ASSIGNMENT |
Answer these questions from the email about Unicode and XML.
(a) Who forwarded the appended mail to Misha Wolf?
(b) Which characters in Unicode does Baden Hughes say XML supports, as far as Baden Hughes knows?
(c) Which technology is given as a good example of a time when the work prompted change within the industry?

TEXT |
----

Re: Unicode and XML : real publications

From: Misha Wolf (misha.wolf@reuters.com)
Date: Thu Apr 30 1998 - 13:49:43 EDT


The appended mail was forwarded to me by Tim Bray. I have since obtained
Baden's permission to forward it further. Please copy him [1] on your
responses, as I don't think he's on the Unicode list.

Baden, if/when you join the Unicode list, please say so, so people can stop
copying you.

[1] Baden Hughes (bmhughes@ozemail.com.au)

Misha

> =========================
> X-Sender: bmhughes@ozemail.com.au
> Date: Mon, 27 Apr 1998 22:59:00 +1000
> To: Tim Bray <tbray@textuality.com>
> From: Baden Hughes <bmhughes@ozemail.com.au>
> Subject: Unicode and XML : real publications
>
> Hi Tim
>
> You will probably have no idea who I am, but the sig should explain some of
> it for you ...
>
> Although this may seem a little obscure, and in some ways its more an issue
> of Unicode than XML or TEI, but I have some comments and questions about
> the use of XML and Unicode and TEI for real publications in Asia. I'm not
> sure what these mean in terms of the spec per se, but it is an issue for us
> here as we would very much like to run with XML but the Unicode dependence
> is a killer for us.
>
> As far as I know, XML supports (ie. accepts) the "Private use" characters
> in Unicode.
>
> For our work this means that we could develop a corporation wide standard
> in the cases where national standard boards do not allow us to propose
> standards for minority languages or special characters.
>
> In real life, humanities computing is more frequently faced with weird
> characters than the average W3C member, even though the Intl8n group is
> active (and yes, we participate in this.) In part, the difference between
> TEI's approach to the XML approach may reflect the states of the two
> standards. In our world, we find that Unicode is not up to Egyptian
> hieroglyphics, Akkadian, variant Thai traditions. Thus heavy reliance on
> Unicode, without the support of the private use space would prevent us from
> utilising technologies like XML to their fullest potential. There have been
> times when our work has prompted change within the industry, TeX being a
> good example once we had presented some technical problems to a conference
> in the late 80s. We are kind of hoping that something might happen in
> regard to XML in a similar fashion...

----

INFORMATION SHOWN |
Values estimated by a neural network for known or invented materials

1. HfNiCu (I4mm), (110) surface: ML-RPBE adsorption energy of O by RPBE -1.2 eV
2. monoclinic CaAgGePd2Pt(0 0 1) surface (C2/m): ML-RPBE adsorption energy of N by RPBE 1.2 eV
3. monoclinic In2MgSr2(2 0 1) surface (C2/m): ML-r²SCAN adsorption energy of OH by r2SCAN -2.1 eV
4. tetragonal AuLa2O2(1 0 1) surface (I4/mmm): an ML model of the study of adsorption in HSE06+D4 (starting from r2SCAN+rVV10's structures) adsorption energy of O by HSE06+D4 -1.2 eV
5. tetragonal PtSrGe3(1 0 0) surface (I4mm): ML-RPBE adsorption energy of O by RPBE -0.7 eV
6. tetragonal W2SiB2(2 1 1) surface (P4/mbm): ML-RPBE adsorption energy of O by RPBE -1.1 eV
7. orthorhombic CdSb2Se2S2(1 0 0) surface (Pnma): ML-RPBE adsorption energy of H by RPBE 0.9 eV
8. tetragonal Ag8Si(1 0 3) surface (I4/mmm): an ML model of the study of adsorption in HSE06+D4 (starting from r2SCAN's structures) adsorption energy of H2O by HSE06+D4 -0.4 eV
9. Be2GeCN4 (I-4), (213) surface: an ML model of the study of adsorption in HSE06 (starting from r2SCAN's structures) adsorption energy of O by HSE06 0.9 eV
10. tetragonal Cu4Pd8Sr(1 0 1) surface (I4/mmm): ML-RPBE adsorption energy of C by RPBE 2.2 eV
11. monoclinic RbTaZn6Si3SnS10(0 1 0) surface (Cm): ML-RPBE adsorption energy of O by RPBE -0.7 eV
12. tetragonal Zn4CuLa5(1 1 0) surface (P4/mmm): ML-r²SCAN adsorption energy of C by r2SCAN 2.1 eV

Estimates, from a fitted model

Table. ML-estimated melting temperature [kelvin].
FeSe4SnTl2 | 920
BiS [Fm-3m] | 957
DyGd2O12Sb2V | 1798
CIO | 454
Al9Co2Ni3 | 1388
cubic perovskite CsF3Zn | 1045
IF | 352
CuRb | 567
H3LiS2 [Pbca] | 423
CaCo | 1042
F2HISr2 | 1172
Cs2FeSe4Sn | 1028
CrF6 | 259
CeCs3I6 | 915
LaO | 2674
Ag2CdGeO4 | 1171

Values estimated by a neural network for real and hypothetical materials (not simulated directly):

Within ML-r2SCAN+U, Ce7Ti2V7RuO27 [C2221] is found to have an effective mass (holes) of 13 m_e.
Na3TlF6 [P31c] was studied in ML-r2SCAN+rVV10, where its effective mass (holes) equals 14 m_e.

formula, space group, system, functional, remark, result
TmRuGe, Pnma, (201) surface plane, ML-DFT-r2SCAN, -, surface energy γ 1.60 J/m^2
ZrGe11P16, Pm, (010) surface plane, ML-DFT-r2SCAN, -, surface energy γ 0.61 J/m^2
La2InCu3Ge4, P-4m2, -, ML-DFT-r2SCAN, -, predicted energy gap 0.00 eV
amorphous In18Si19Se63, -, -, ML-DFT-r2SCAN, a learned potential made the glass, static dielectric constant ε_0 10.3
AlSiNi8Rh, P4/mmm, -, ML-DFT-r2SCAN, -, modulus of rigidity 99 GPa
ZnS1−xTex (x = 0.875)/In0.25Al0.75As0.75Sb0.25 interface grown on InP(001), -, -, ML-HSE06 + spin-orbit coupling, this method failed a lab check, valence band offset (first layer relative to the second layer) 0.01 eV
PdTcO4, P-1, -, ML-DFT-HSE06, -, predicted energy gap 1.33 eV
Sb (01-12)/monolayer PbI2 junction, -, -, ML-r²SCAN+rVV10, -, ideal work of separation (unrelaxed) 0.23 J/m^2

----

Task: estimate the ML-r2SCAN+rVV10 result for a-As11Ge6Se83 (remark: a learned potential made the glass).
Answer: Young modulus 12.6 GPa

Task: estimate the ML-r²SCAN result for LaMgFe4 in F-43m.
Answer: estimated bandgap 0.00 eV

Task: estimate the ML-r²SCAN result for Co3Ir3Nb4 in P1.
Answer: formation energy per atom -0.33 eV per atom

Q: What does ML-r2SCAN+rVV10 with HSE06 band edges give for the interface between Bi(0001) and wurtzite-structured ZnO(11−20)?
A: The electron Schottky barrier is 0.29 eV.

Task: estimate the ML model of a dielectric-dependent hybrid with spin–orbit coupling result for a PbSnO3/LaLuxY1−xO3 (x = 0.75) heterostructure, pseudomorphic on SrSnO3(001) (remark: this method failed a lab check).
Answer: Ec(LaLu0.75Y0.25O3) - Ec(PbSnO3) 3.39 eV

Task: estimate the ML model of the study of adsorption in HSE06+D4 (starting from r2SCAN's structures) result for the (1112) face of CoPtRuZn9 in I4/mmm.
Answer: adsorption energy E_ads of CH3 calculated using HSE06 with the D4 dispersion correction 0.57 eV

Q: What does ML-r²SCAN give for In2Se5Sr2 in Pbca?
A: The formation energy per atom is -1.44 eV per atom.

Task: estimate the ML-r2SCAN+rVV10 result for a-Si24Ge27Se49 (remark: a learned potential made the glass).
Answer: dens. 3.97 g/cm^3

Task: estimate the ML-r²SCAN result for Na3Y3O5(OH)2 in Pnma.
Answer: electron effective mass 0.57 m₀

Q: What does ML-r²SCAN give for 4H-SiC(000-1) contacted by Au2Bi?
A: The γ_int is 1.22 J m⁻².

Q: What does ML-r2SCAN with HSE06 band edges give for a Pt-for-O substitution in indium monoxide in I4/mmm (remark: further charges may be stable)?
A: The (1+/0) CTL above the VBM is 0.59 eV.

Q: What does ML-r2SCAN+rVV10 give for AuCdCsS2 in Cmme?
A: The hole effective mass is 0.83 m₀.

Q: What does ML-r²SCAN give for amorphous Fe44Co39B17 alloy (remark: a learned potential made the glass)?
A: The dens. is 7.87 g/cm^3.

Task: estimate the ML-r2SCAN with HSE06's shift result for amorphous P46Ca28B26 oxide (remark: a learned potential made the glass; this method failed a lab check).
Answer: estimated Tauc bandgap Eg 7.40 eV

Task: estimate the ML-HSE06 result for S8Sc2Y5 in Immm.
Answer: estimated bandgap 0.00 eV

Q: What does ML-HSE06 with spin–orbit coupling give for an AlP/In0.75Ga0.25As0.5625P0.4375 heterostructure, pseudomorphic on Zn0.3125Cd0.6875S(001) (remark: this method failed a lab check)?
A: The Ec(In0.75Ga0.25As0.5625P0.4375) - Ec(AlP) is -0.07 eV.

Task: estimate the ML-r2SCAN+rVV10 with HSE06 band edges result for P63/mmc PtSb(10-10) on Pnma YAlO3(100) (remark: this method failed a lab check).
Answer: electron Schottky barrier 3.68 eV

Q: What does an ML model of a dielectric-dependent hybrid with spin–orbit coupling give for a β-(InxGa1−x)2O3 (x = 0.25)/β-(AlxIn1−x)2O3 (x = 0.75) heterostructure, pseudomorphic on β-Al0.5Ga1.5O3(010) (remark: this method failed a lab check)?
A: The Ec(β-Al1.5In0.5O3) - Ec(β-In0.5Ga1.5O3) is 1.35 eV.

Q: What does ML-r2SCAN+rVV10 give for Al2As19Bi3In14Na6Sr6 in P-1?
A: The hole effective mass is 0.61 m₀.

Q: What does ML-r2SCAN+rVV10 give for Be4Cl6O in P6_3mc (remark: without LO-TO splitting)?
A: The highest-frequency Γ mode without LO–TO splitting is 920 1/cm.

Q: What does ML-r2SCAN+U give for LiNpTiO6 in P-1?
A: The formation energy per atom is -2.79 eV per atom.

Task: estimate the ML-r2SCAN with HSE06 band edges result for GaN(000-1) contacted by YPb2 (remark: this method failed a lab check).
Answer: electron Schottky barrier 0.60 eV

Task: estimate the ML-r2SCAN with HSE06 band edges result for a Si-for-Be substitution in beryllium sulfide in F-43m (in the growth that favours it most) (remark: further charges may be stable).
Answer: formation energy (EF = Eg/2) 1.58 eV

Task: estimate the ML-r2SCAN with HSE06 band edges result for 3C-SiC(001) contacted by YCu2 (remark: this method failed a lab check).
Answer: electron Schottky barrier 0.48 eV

----

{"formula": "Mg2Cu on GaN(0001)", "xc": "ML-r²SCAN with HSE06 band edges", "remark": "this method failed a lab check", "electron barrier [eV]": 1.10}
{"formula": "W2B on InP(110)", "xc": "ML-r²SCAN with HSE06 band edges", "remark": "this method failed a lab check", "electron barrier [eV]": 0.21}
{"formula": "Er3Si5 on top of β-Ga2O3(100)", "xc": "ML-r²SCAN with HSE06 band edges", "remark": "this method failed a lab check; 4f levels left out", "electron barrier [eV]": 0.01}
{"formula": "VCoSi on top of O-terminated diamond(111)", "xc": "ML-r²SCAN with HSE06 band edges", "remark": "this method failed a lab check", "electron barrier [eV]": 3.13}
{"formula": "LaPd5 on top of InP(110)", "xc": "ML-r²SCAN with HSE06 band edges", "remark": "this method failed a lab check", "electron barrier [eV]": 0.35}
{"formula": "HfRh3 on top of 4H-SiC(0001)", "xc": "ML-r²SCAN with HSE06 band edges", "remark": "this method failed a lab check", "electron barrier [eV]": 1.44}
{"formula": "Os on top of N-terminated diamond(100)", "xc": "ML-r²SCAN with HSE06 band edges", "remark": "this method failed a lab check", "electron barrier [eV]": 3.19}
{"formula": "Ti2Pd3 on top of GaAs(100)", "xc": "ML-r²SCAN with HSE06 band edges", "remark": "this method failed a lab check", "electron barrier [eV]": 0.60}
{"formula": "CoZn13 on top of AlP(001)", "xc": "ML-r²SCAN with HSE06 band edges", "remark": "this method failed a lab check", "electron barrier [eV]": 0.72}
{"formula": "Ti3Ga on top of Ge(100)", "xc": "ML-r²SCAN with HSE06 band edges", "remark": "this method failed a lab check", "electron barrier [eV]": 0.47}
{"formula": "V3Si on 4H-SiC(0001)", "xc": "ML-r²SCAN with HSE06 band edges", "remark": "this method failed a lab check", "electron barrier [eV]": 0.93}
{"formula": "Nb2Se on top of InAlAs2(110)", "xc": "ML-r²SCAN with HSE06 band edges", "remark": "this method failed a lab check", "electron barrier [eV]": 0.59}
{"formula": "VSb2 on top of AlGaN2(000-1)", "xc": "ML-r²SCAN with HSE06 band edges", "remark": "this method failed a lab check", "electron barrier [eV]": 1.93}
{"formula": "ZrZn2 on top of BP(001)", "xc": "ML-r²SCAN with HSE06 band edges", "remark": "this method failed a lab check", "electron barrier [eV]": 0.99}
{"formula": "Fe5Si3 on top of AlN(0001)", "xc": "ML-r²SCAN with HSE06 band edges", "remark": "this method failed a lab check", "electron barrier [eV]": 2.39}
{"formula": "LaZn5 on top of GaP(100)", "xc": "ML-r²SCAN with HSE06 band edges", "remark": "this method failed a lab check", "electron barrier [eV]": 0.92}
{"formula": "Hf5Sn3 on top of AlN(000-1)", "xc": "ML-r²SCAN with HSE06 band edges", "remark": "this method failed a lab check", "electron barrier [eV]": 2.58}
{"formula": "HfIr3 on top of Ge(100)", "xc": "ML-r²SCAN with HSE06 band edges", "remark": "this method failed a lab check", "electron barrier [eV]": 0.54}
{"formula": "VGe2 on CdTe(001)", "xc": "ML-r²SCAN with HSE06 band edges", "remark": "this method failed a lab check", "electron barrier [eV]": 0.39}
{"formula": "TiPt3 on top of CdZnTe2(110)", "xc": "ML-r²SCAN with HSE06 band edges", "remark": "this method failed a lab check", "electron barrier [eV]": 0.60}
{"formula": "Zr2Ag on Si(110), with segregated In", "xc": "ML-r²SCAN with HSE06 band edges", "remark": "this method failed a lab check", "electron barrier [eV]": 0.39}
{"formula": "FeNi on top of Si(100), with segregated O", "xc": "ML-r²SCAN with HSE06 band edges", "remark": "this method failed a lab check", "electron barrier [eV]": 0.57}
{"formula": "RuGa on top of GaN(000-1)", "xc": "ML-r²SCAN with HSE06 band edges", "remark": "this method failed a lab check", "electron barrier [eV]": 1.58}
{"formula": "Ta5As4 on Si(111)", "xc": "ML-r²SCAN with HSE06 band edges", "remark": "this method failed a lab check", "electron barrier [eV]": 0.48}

----

REPLY |
(a) Tim Bray forwarded it.
(b) XML supports the "Private use" characters.
(c) The example given is TeX.